WASHINGTON – The international community “cannot allow” the 20th session of the U.N. Conference of the Parties on Climate Change – scheduled for December in Lima – to end in failure, the advisor to the Peruvian government for that summit told Efe.
“No, (the world) can’t allow it. If there’s failure at the COP20 in Peru, we won’t reach an agreement at the COP21 in Paris,” Jorge Gastelumendi told Efe.
He made those remarks Friday before attending a high-level discussion on financing and climate change held in Washington as part of the annual meeting of the World Bank and the International Monetary Fund.
One of the goals of the Dec. 1-12 Lima summit will be reaching consensus on a new international pact to reduce emissions of greenhouse gases. The U.N. plans call for that agreement to be approved at next year’s COP21 in Paris, to replace the Kyoto Protocol.
“Lima must be an essential step in reaching an agreement in Paris. Without Lima, there is no Paris. That’s what developed and developing countries have said,” Gastelumendi said.
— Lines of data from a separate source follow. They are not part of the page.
crystal; space group; system; theory; remark; result
amorphous In-Ga-Zn oxide (In:Ga:Zn = 5:1:3); -; "Zn atom (bonded to 4 O; 3.64 Å from the defect) at interstitial H (charge -1; as H on metal; nearest metals Zn at 1.7 Å, In at 2.0 Å, In at 3.0 Å, Zn at 3.1 Å and In at 3.5 Å)"; r2SCAN meta-GGA; "such values missed their lab check; a learned potential made the glass; usually not the lowest form at this charge"; "⁶⁷Zn C_Q 27.7 MHz; ηQ 0.60"
cyclic C(CH(CH2)(CH3))CHCC(CH3)(O)CHCH adsorbed on Ru(10-15); -; -; RPBE//rev-vdW-DF2; the same calculation in rev-vdW-DF2 missed its lab check; formation energy (gas-phase references: CH4, H2O, H2) 11.50 eV
β-Si3N4(0001) with 6.0 NH2 and 6.0 NH per nm²; -; "band of the symmetric N-C stretch of CH3 bonded to N (mixed with the rock of CH3 bonded to N; 2 modes per cell) at the reacting site after the step N-H* + HfCp(NMe2)3 → N-Hf(C5H5)(NMe2)2* + HNMe2, 1.5 nm² cell"; GGA-PBEsol; "not checked against measurements; the product may have lower forms; rough, from few k-points"; total in-plane IR intensity per cell (both components added) 310 km/mol
hydrogen interstitial in low-density a-InGaZnO4 with a density of 5.24 g cm⁻³; -; -; HSE06 (relaxed in HSE06); "a learned potential made the glass; probably too shallow; leaves out levels buried in the valence band"; scatter (standard deviation) over sites of the occupied Kohn-Sham level of H, q = -1 0.22 eV
the bcc Mo(001) / 4 atomic planes of rock-salt TiN(001) / bcc Mo(001) junction; -; listed from the bottom up, strained by up to 2.6%, close-packed rows parallel; r2SCAN meta-GGA; an idealized interface; "interlayer distance from the underlying Mo to the TiN 2.00 Å; d_min(Mo-N) between the bottom Mo and the TiN 2.05 Å; d_min(Mo-Ti) between the bottom Mo and the TiN 2.92 Å"
amorphous mixed oxide of indium, gallium and zinc in the atomic proportions 10:1:1; -; O atom (bonded to 3 In and 1 Zn at 2.06 to 2.22 Å), pristine, quenched model 4; r2SCAN meta-GGA; "such values missed their lab check; a learned potential made the glass"; "¹⁷O quadrupole coupling constant (C_Q) -2.27 MHz; ηQ 0.59"
gas-phase reaction In(OEt)3 + NH3 → In(NH2)(OEt)2 + EtOH; -; -; ωB97M(2)//PBE0-D3(BJ); not checked against measurements; ΔH(298 K) of reaction 18.7 kJ/mol
adsorbed AlClF2 on Al-terminated Al3Ti(110); -; -; optB88-vdW//rev-vdW-DF2; the same calculation in rev-vdW-DF2 missed its lab check on binding energies; "adsorption free energy in the harmonic approximation at 200 °C and 10 Pa -0.90 eV; adsorption free energy in the harmonic approximation at 300 °C and 10 Pa -0.64 eV; adsorption free energy in the harmonic approximation at 400 °C and 10 Pa -0.38 eV"
rutile-structured TiO2; -; (110) film strained 25% of the way to the lattice of MoO2, space group Imma; r2SCAN+rVV10; not checked against measurements; "oxygen character of the valence-band-edge states 0.95; titanium character of the valence-band-edge states 0.05; Ti character of the CBM 0.96"
AlHF2(ads) → AlF2(ads) + H(ads) on NiAl(110) with mixed Al/Ni termination; -; -; rev-vdW-DF2; this method puts whole depositions too far uphill; reaction energy at infinite separation of the adsorbed species -0.12 eV
gas-phase ion-pair dissociation e⁻ + BBrI2 → BI2⁺ + Br⁻ + e⁻; -; -; B2GP-PLYP-D3(BJ)//ωB97X-D3(BJ); not checked against measurements; thermodynamic energy threshold E_thr at 0 K 7.62 eV
CSi; P6_3mc, No. 186; nitrogen occupying the silicon site at a triple Shockley fault with (5,3) stacking on the (0001) plane, 4H polytype, Zhdanov notation read towards the Si face, charge state +1; HSE06 on r2SCAN geometries (VASP); "not checked against measurements; uncertain by about 0.01 eV from the potential step across the fault"; "energy change on moving the guest from a bulk cubic site on its lower-energy side of the polar fault to the site nearest the fault plane (negative if bound) 0.193 eV; energy change on moving the guest from a bulk cubic site on its lower-energy side of the polar fault to the lowest-energy site near the fault (negative if bound) 0.115 eV"
amorphous In-Zn-O with In:Zn = 1:1; -; In atom (bonded to 6 O at 2.11 to 2.28 Å), pristine, quenched model 3; r2SCAN meta-GGA; "such values missed their lab check, which had only other elements; a learned potential made the glass"; "QCC C_Q for In-115 155 MHz; ηQ 0.73"
gas-phase dissociative ionization e⁻ + AuCl(CNMe) → AuCl + CNMe⁺ + 2 e⁻; -; CNMe: methyl isocyanide; r2SCAN-D4//ωB97X-D3(BJ); not checked against measurements; thermodynamic energy threshold E_thr at 0 K 14.21 eV
CH2CCH* → CHCCH* + H* on the Si-terminated CoSi2(111) surface; -; -; RPBE//rev-vdW-DF2; not checked against measurements; reaction energy at infinite separation of the adsorbed species 0.41 eV
MAX-phase CGaV2; -; -; PBEsol + Boltzmann transport; the same calculation in r2SCAN missed its lab check; "electrical resistivity due to phonon scattering at 373 K, current along a 19.9 uOhm cm; phonon-limited electrical resistivity along c at 373 K 43.2 uOhm cm; ρph,avg at 373 K (average over directions) 24.2 uOhm cm"
AuHf2; I4/mmm, No. 139; crystal structure from r2SCAN; r2SCAN+SOC + Boltzmann transport with a constant relaxation time; the same calculation in r2SCAN missed its lab check on Hall coefficients for a constant mean free path; "ordinary RH (B ∥ a, B → 0, 295 K) 8.72 ×10⁻¹⁰ m³/C; ordinary Hall resistivity per unit field ρH/B at 295 K for weak B along c (negative for electron-like conduction) 1.63 ×10⁻¹⁰ m³/C; ordinary ⟨RH⟩ (295 K, B → 0, orientation average) 6.36 ×10⁻¹⁰ m³/C"
product complex of the gas-phase protolysis Pt(CH3)2(cod) + HCOOH → Pt(HCOO)(CH3)(cod) + CH4; -; "singlet; cod: 1,5-cyclooctadiene"; ωB97X-D3(BJ); -; "H–C distance (bond formed in the reaction) 1.10 Å; MBO(H–C) for the bond formed during the reaction 0.97"
Co(0001) with a terrace Br coverage of 1.2 nm⁻²; -; etch step *CoBr + *Br → CoBr2(g) (the Co is an adatom, and takes Br from the terrace), cell area 0.84 nm²; rev-vdW-DF2//r2SCAN+rVV10; "not checked against measurements; a higher saddle may lie on the way; the saddle may be that of another motion"; "activation barrier 0.08 eV; transition-state energy relative to the adsorbed products 0.03 eV"
gas-phase reaction SiHMe(OEt)2 + HF → SiHF(OEt)2 + CH4; -; -; transition-state theory on CCSD(T)//PBE0-D3(BJ); "not checked against measurements; the barrier from the reactants' complex may be much higher"; "decadic logarithm of the rate per molecule (s⁻¹) at T = 200 °C with 100 Pa of the co-reactant -13.9; decadic logarithm of the rate per molecule (s⁻¹) at T = 300 °C with 100 Pa of the co-reactant -11.1; decadic logarithm of the rate per molecule (s⁻¹) at T = 400 °C with 100 Pa of the co-reactant -9.2"
amorphous Ga-Zn-O with Ga:Zn = 2:1; -; Zn atom (bonded to 5 O at 1.93 to 2.15 Å), pristine, quenched model 2; r2SCAN meta-GGA; "such values missed their lab check; a learned potential made the glass"; "⁶⁷Zn C_Q 26.1 MHz; ηQ 0.32"
atomic B on the Al-terminated θ-CuAl2(001) surface; -; 1.4 B/nm², most stable site; r2SCAN+rVV10 on rescaled rev-vdW-DF2 geometries; the same calculation in rev-vdW-DF2 missed its lab check on pure metals; binding energy of B to the surface with respect to gaseous BH3 minus 3/2 H2 (negative when exothermic) -0.10 eV
gaseous Nb(O)Me⁻; -; anion of: methyloxoniobium; ωB97M-V//ωB97X-D3(BJ); a ground state's spin is unsure; multiplicity of the electronic ground state 4
TiN(111), with a full layer of O in the places of the next N, after adsorbing 19.4 F per nm²; -; removal of one surface atom as TiF3(g), cell area 0.93 nm²; RPBE//r2SCAN+rVV10; "not checked against measurements; a rebuilt layer, which a real surface needn't reach; an upper bound"; removal energy at the easiest site found, with any ligands taken from the surface 2.19 eV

The summit will not only deal with “the issue of reducing greenhouse gas emissions” but also questions such as “adapting to climate change” and how to finance the struggle against this global problem.
“Those three elements must be balanced in an accord in Lima,” Gastelumendi said.
Referring to the new accord that is to replace the Kyoto Protocol, he said there is “general recognition” of the need to foster greater “ambition on the part of countries” in decreasing greenhouse-gas emissions.
“There’s an understanding that there must be a race to the top as opposed to race to the bottom.”
An agreement was reached at the December 2012 United Nations Climate Change Conference in Doha to extend the life of the Kyoto Protocol until 2020. That treaty had been due to expire in 2012.
The problem is that the countries and regions that have pledged to reduce their emissions during the second Kyoto commitment period – led by the European Union, Australia and Norway – account for just over 15 percent of global greenhouse gas emissions.
In that regard, Gastelumendi said there is a need at the Lima summit to “define how each country will continue advancing in that process in a differentiated way. There’s still work to do there.”
Peru will be the third Latin American country – after Mexico and Argentina – to host an edition of the U.N. Conference of the Parties on Climate Change.